Meet the Artists: Shahrzad Amin and Ernesto Cabral

Meet the Artist

By: Isabella Nicastro, Curation and Artist Liaison at Partial

As part of our ongoing commitment to highlight the incredible talent within the Partial community and from coast-to-coast, Partial’s second 2026 homepage banner spotlight features artists Shahrzad Amin and Ernesto Cabral.

To learn more about Amin and her artwork, check out her Partial profile here.

Shahrzad Amin is an Iranian-Canadian award-winning interdisciplinary artist with more than twelve years of diverse experiences as a sculptor, multimedia and installation artist, model designer, and potter. She obtained a BFA from Tehran University of Art in 2010 and an MFA from OCADU in 2020.

‘Healing Bonds’, mixed media, 34″ x 48″. Currently available for purchase here.

Shahrzhad creates socially engaging art interested in fundamental social issues of democracy.
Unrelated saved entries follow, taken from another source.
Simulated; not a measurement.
{"formula": "Lu2Ti4O11", "space_group": "C2/c", "property": "electronic permittivity and Born charges", "method": {"name": "HSE06 perturbation theory, with the ions held, on the structure from r²SCAN", "program": "dft", "known_error": "In our tests of HSE06 on 19 crystals without moments, the electronic permittivity was typically 2% from the measured one, and at worst 35% too low."}, "notes": ["The indices and the reflectance, at normal incidence, hold well below the gap and above the vibrations, and the polarisability is by Clausius and Mossotti's relation. A single permittivity is a mean over directions, and the single index and the reflectance follow from the mean electronic permittivity. The principal indices are listed lowest first, and the birefringence is their spread.", "Tensors have x along a and y in the plane of a and b, and a Born tensor is that of the atom at its site's listed position, with a row for each direction of the field. An element's sites are numbered in the structure's order.", "The structure's stability wasn't tested in HSE06.", "The remaining notes are on the crystal's structure and ground state.", "In a wide-gap oxide of Ti, V, Nb, Ta, Mo or W, the gap in r²SCAN is typically 0 to 15% below the measured edge of absorption, by our tests."], "values": {"electronic_permittivity": 4.59, "refractive_index": 2.14, "principal_refractive_indices": [2.025, 2.191, 2.203], "birefringence": 0.178, "reflectance_below_the_gap": 0.132, "electronic_polarisability_Å3_per_formula_unit": 25.6, "electronic_permittivity_tensor": [[4.36, 0, -0.36], [0, 4.8, 0], [-0.36, 0, 4.6]], "born_charges_e": [{"site": "Lu", "mean": 4.26, "tensor": [[4.49, 0.54, 0.05], [-0.02, 3.98, 0.43], [0.28, -0.1, 4.3]]}, {"site": "Ti1", "mean": 5.35, "tensor": [[4.72, 0.15, -0.88], [-0.06, 5.92, 0.43], [-1.42, 0.51, 5.43]]}, {"site": "Ti2", "mean": 4.75, "tensor": [[4.11, 0.29, -0.72], [0.05, 5.48, 0.57], [-0.43, -0.14, 4.68]]}, {"site": "O1", "mean": -2.66, "tensor": [[-1.46, 0, -0.02], [0, -3.08, 0], [-0.07, 0, -3.45]]}, {"site": "O2", "mean": -2.66, "tensor": [[-2.25, 0.3, 0], [0.5, -3.08, 1.22], [-0.13, 1.41, -2.64]]}, {"site": "O3", "mean": -2.63, "tensor": [[-2.63, 0.89, 0.74], [0.98, -2.19, 0.44], [0.9, 0.38, -3.07]]}, {"site": "O4", "mean": -2.63, "tensor": [[-1.59, 0.91, 0.21], [1.02, -3.09, -0.32], [0.25, -0.13, -3.2]]}, {"site": "O5", "mean": -2.63, "tensor": [[-2.97, 0.01, 0.07], [0, -3.36, -0.69], [0.09, -0.85, -1.55]]}, {"site": "O6", "mean": -2.49, "tensor": [[-3.14, -1.07, 0.53], [-0.97, -2.11, -0.4], [0.49, -0.31, -2.22]]}]}, "structure": {"cell": {"a": 13.235, "b": 4.991, "c": 12.79, "beta": 111.08}, "sites": [["Lu", "8f", 0.1883, -0.0021, 0.1156], ["Ti", "8f", 0.0319, 0.4815, 0.4031], ["Ti", "8f", 0.1118, 0.0161, 0.8236], ["O", "4e", 0, 0.6819, 0.25], ["O", "8f", 0.0427, 0.1607, 0.1681], ["O", "8f", 0.0763, 0.3504, 0.5551], ["O", "8f", 0.1275, 0.2024, 0.9545], ["O", "8f", 0.1641, 0.3103, 0.39], ["O", "8f", 0.2202, 0.1539, 0.7885]], "relaxed_in": "r²SCAN", "starting_structure": "a guess, made by putting other elements into another crystal's structure, and relaxing or resizing it with learned potentials"}, "ground_state": {"method": "r²SCAN", "program": "dft", "energy_above_hull_meV_per_atom": 5, "magnetic_order": "none"}, "run_times": {"this_property": ["HSE06 single point (34 atoms, 9 k-points): 22 s on 16 vCPUs (AMD EPYC).", "HSE06 DFPT permittivity and Born charges with their ground state (34 atoms, 9 k-points, further k-points of its own for the field's response): 2.6 min on 16 vCPUs (AMD EPYC).", "Together these used 48 vCPU-minutes."]}}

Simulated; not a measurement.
{"formula": "BaMg2Sb2", "space_group": "I4/mmm", "property": "effective masses", "method": {"name": "r²SCAN+rVV10 without spin–orbit coupling or phonons, as the bare bands' conductivity masses, averaged over each edge's carriers at 300 K", "program": "The DFT code and BoltzTraP2 26.3.1", "known_error": "In our tests against HSE06 with spin–orbit coupling, r²SCAN's mean masses were 8% off for the electrons of 12 semiconductors and 13% off for the holes of nine, which were mostly too light."}, "notes": ["A carrier's mass is the harmonic mean over directions.", "The distance to the next band is the least at one k-point, among the states within 0.1 eV of the edge.", "Spin–orbit coupling on its heavy atoms can change the masses markedly.", "Coordinates of k are in the reciprocal axes of the conventional cell.", "The remaining notes are on the crystal's structure and ground state.", "Without spin–orbit coupling, a narrow gap in r²SCAN+rVV10 of a compound of Sb, Te, Hg or Tl can be too wide as well as too narrow."], "caution": "Some of these results are doubtful; see the notes after them.", "values": {"electron_mass_mₑ": 0.42, "electron_masses_by_direction_mₑ": {"in the ab plane": 0.32, "along c": 1.2}, "electron_density_of_states_mass_mₑ": 0.6, "effective_density_of_conduction_states_at_300_K_per_cm3": 1.2e+19, "conduction_bottom_at": "zone-boundary point k = (0, 0, 1)", "distance_to_the_next_conduction_band_eV": 0.05, "hole_mass_mₑ": 0.46, "hole_masses_by_direction_mₑ": {"in the ab plane": 1.2, "along c": 0.21}, "hole_density_of_states_mass_mₑ": 1.8, "effective_density_of_valence_states_at_300_K_per_cm3": 6.1e+19, "valence_top_at": "near k = (0.17, 0.17, 0)", "distance_to_the_next_valence_band_eV": 0.39}, "structure": {"cell": {"a": 4.55, "c": 14.722}, "sites": [["Ba", "2a", 0, 0, 0], ["Mg", "4d", 0, 0.5, 0.25], ["Sb", "4e", 0, 0, 0.3685]], "relaxed_in": "r²SCAN+rVV10", "starting_structure": "a calculated one from the Open Quantum Materials Database"}, "ground_state": {"method": "r²SCAN+rVV10", "program": "dft", "energy_above_hull_meV_per_atom": 37, "magnetic_order": "none"}, "notes_on_the_results": {"notes": ["With spin–orbit coupling the valence top is at Γ, so the holes' masses may differ from these.", "The remaining notes are on the crystal's structure and ground state.", "The crystal lies 37 meV per atom above another structure of this formula, a measured one (COD 7221202) in space group P-3m1."]}, "run_times": {"this_property": ["r²SCAN+rVV10 single point with band energies, 2 runs (5 atoms, 147 k-points): 6 s (bands at 1 k-point) and 10 s (bands at 48 k-points) on 4 vCPUs (AMD EPYC).", "r²SCAN+rVV10 single point with band energies, 5 runs (5 atoms, 147 k-points): from 6 s (bands at 213 k-points) to 10 s (bands at 254 k-points) on 16 vCPUs (AMD EPYC), summing to 40 s.", "BoltzTraP2, band interpolation and Boltzmann transport (5 atoms, 5 bands, 727 irreducible k-points): 26 s on 4 vCPUs (AMD EPYC).", "Together these used 13 vCPU-minutes."]}}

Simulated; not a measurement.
{"formula": "CaPdIrO6", "space_group": "P-31c", "property": "magnetic ordering temperature, exchange couplings and magnons", "method": {"name": "r²SCAN fit to collinear orders' energies, with a classical Monte Carlo", "program": "The DFT code and UppASD 6.0.2", "known_error": "On insulators in our tests, it came within a quarter of the measured ordering temperature for 8 of 17, and was mostly too high."}, "notes": ["The couplings are from the energies of collinear orders, with the relaxed crystal held. 10 runs were made, in cells of up to 36 atoms. The k-meshes have 48 to 108 points.", "The magnons are from linear spin-wave theory without anisotropy.", "The Curie–Weiss temperature is much rougher than an ordering temperature, and can have the wrong sign where couplings compete.", "A coupling's neighbours are the number of such pairs that an atom of its first site has, on average.", "With the same couplings, quantum spins S would have mean-field and Curie–Weiss temperatures (S + 1)/S times as large as these classical ones.", "The values leave out spin–orbit coupling.", "The remaining notes are on the crystal's structure and ground state.", "The magnetic orders were compared without spin–orbit coupling, which is strong on Ir, and can change which is lowest.", "r²SCAN can choose the wrong magnetic order, or give one to a crystal that really has none."], "caution": "The crystal's structure or ground state is in some doubt; see the notes after the results.", "values": {"neel_temperature_K": 50, "mean_field_temperature_K": 60, "curie_weiss_temperature_K": -9.9, "model_keeps_the_order": true, "magnon_bandwidth_meV": 13, "fastest_magnon_speed_km_per_s": 4.6, "mean_spins_with_what_they_induce_μB": {"Ir": 3.0}, "chief_couplings": [{"pair": "Ir–Ir", "distance_Å": 5.17, "neighbours": 6, "spins": "parallel", "J_meV": 1.08}, {"pair": "Ir–Ir", "distance_Å": 5.81, "neighbours": 6, "spins": "opposed", "J_meV": -0.97}, {"pair": "Ir–Ir", "distance_Å": 7.77, "neighbours": 6, "spins": "opposed", "J_meV": -0.54}]}, "structure": {"cell": {"a": 5.168, "c": 9.963}, "sites": [["Ca", "2b", 0, 0, 0], ["Pd", "2c", "1/3", "2/3", 0.25], ["Ir", "2d", "2/3", "1/3", 0.25], ["O", "12i", 0.0092, 0.3691, 0.6434]], "relaxed_in": "r²SCAN", "starting_structure": "a calculated one from the Alexandria database"}, "ground_state": {"method": "r²SCAN", "program": "dft", "energy_above_hull_meV_per_atom": 14, "magnetic_order": "antiferromagnetic"}, "notes_on_the_results": {"notes": ["They are fitted to E = −Σ J e·e over pairs of unit vectors, so a positive J favours parallel spins. There are 3 couplings, out to 7.8 Å, which take in those of longer bonds. The fit misses the energies by 0.06 meV per spin, where those energies span 9.5 meV per spin.", "All of one atom's couplings add up to: Ir +15.5 meV. In such a sum each counts as positive where it favours this order. In the model, parallel spins lie 9.1 meV per spin above this order, with the structure held.", "In the model this order is stable against every small turn, so no spiral, canting or other order lies lower.", "The remaining notes are on the crystal's structure and ground state.", "Without a U, the gap in r²SCAN of a compound with moments on an open d shell can be several times too narrow."]}, "run_times": {"this_property": ["r²SCAN single point, 2 runs (18 atoms, 108 k-points, spin-polarised): 23 to 31 s each on 4 vCPUs (AMD EPYC).", "r²SCAN single point, 8 runs (36 atoms, spin-polarised): from 11 s (48 k-points) to 48 s (54 k-points) on 16 vCPUs (AMD EPYC), summing to 3.3 min.", "UppASD, classical Heisenberg Monte Carlo temperature scan with the model's ground state and spin waves (2 spins and 18 couplings per cell, supercells of some thousands of spins): 20 s on 16 vCPUs (AMD EPYC).", "Together these used 62 vCPU-minutes."]}}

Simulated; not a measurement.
{"formula": "Cu8AuZn4", "space_group": "Pmm2", "property": "plasma frequency and Fermi velocity", "method": {"name": "r²SCAN", "program": "The DFT code and BoltzTraP2 26.3.1", "known_error": "In our tests on 28 metals, its plasma frequencies missed the measured ones by 13% in the median and were mostly too high, most of all in the magnets Fe and FeSn, at 1.7 and 2.6 times the measured."}, "notes": ["BoltzTraP2 interpolated the bands from 1425 irreducible k-points. The sums over the Fermi surface are at 300 K, without spin–orbit coupling. The plasma frequency is Drude's, unscreened. All electrons are taken to have one mean free path λ, which isn't calculated. Correlations that make electrons heavier are left out."], "caution": "The crystal's structure or ground state is in some doubt; see the notes after the results.", "values": {"plasma_frequency_eV": 6.96, "rms_fermi_velocity_1e5_m_per_s": 9.21, "resistivity_times_mean_free_path_1e-16_ohm_m2": 10.1, "lowest_plasma_frequency_eV": 6.2, "highest_plasma_frequency_eV": 7.54, "resistivity_times_mean_free_path_along_best_axis_1e-16_ohm_m2": 8.93, "resistivity_times_mean_free_path_along_worst_axis_1e-16_ohm_m2": 13.0}, "structure": {"cell": {"a": 2.69, "b": 4.125, "c": 15.076}, "sites": [["Cu", "1a", 0, 0, 0], ["Cu", "1a", 0, 0, 0.2798], ["Cu", "1b", 0, 0.5, 0.0948], ["Cu", "1b", 0, 0.5, 0.7106], ["Cu", "1c", 0.5, 0, 0.4144], ["Cu", "1c", 0.5, 0, 0.6825], ["Cu", "1d", 0.5, 0.5, 0.245], ["Cu", "1d", 0.5, 0.5, 0.5631], ["Au", "1a", 0, 0, 0.8322], ["Zn", "1a", 0, 0, 0.5481], ["Zn", "1b", 0, 0.5, 0.3971], ["Zn", "1c", 0.5, 0, 0.1407], ["Zn", "1d", 0.5, 0.5, 0.9367]], "relaxed_in": "r²SCAN", "starting_structure": "a calculated one from the Alexandria database"}, "ground_state": {"method": "r²SCAN", "program": "dft", "energy_above_hull_meV_per_atom": 72, "magnetic_order": "none"}, "notes_on_the_results": {"notes": ["The plasma frequency is 7.54 eV along b, 7.05 along a and 6.20 along c, with a root mean square of 6.96. On their own k-mesh, these sums have 0.28 states per eV and atom at the Fermi level.", "The resistivity times λ is 8.93 × 10⁻¹⁶ Ω m² along a, 9.12 along b and 13.0 along c, with a harmonic mean of 10.1.", "The remaining notes are on the crystal's structure and ground state.", "The crystal's relaxation moved far from the starting structure."]}, "run_times": {"this_property": ["r²SCAN single point with band energies, 8 runs (13 atoms, 264 k-points): from 18 s (bands at 216 k-points) to 92 s (bands at 713 k-points) on 16 vCPUs, summing to 7.1 min.", "BoltzTraP2, band interpolation and Boltzmann transport, 4 runs (13 atoms, 8 bands): from 11 s (105 irreducible k-points) to 22 s (1,425 irreducible k-points) on 4 vCPUs (AMD EPYC), summing to 63 s.", "Together these used 2.0 vCPU-hours."]}}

Her work examines of diasporic and socio-cultural subjectivities, often applying historical eastern architectural visual elements to encourage the bridging of both physical and cultural distances.

Shahrzad’s collection of sculptural works titled Witnesses is inspired by the Tell Asmar Hoard, a collection of twelve statues unearthed in 1933 in Iraq that are famous for their wide eyes, captivating gaze, and their sense of humble attentiveness. Minimalistic, yet entirely captivating, the pristinely simple design of her sculptures instantly draws viewers to the figures’ enthrallingly emotive facial expressions.

To learn more about Cabral and his artwork, check out his Partial profile here.

Ernesto Cabral de Luna is a Mexican lens-based artist working in Toronto. Ernesto received his BFA in photography from OCAD University in 2024, where he received the 2024 Barbara Astman Photography Award and the 2021 Wendy Coburn Art and Social Change Scholarship. A recipient of the 2024 Gallery44 Residency Award and the 2024 Partners in Art’s Artist-Direct Grant, Ernesto has exhibited at Patel Brown, Ignite Gallery, Ada Slaight, Xpace Cultural Center, and Abbozzo Gallery. 

“Chacharas y Vaqueros”, inkjet print of 35mm film photograph, 11.7″ x 16.5″. Currently available for purchase here.

A unique take on creating mixtures of analog and digital photographic processes, much of Ernesto’s artwork is a visual cumulation of laborious experimental techniques with sculpture and installation, printing onto unconventional and manipulated surfaces to emphasize the multi-dimensionality and materiality of the image. With many of his pieces exploring the intersection of nostalgia and belonging, there is a lingering question of what it means to engage with a cultural space between the precipice of being both an observer and an outsider.

His sculptural work centers around altering perception through image manipulation, providing new ways to experience recognizable imagery in unconventional manners outside of their intended purpose. Fragmented and jagged with sharp edges and harsh lines, memories are spliced and strewn back together with a methodical precision and hyper-attentive detail, altering images in the same way that the passing of time manipulates and erodes these fragments of photographic recollection. In Cabral’s sculptures, once-clear images now serve as a visual reminder of endless alternative histories being formed as the mind slowly loses its ability to hold on to these once-distinct memories.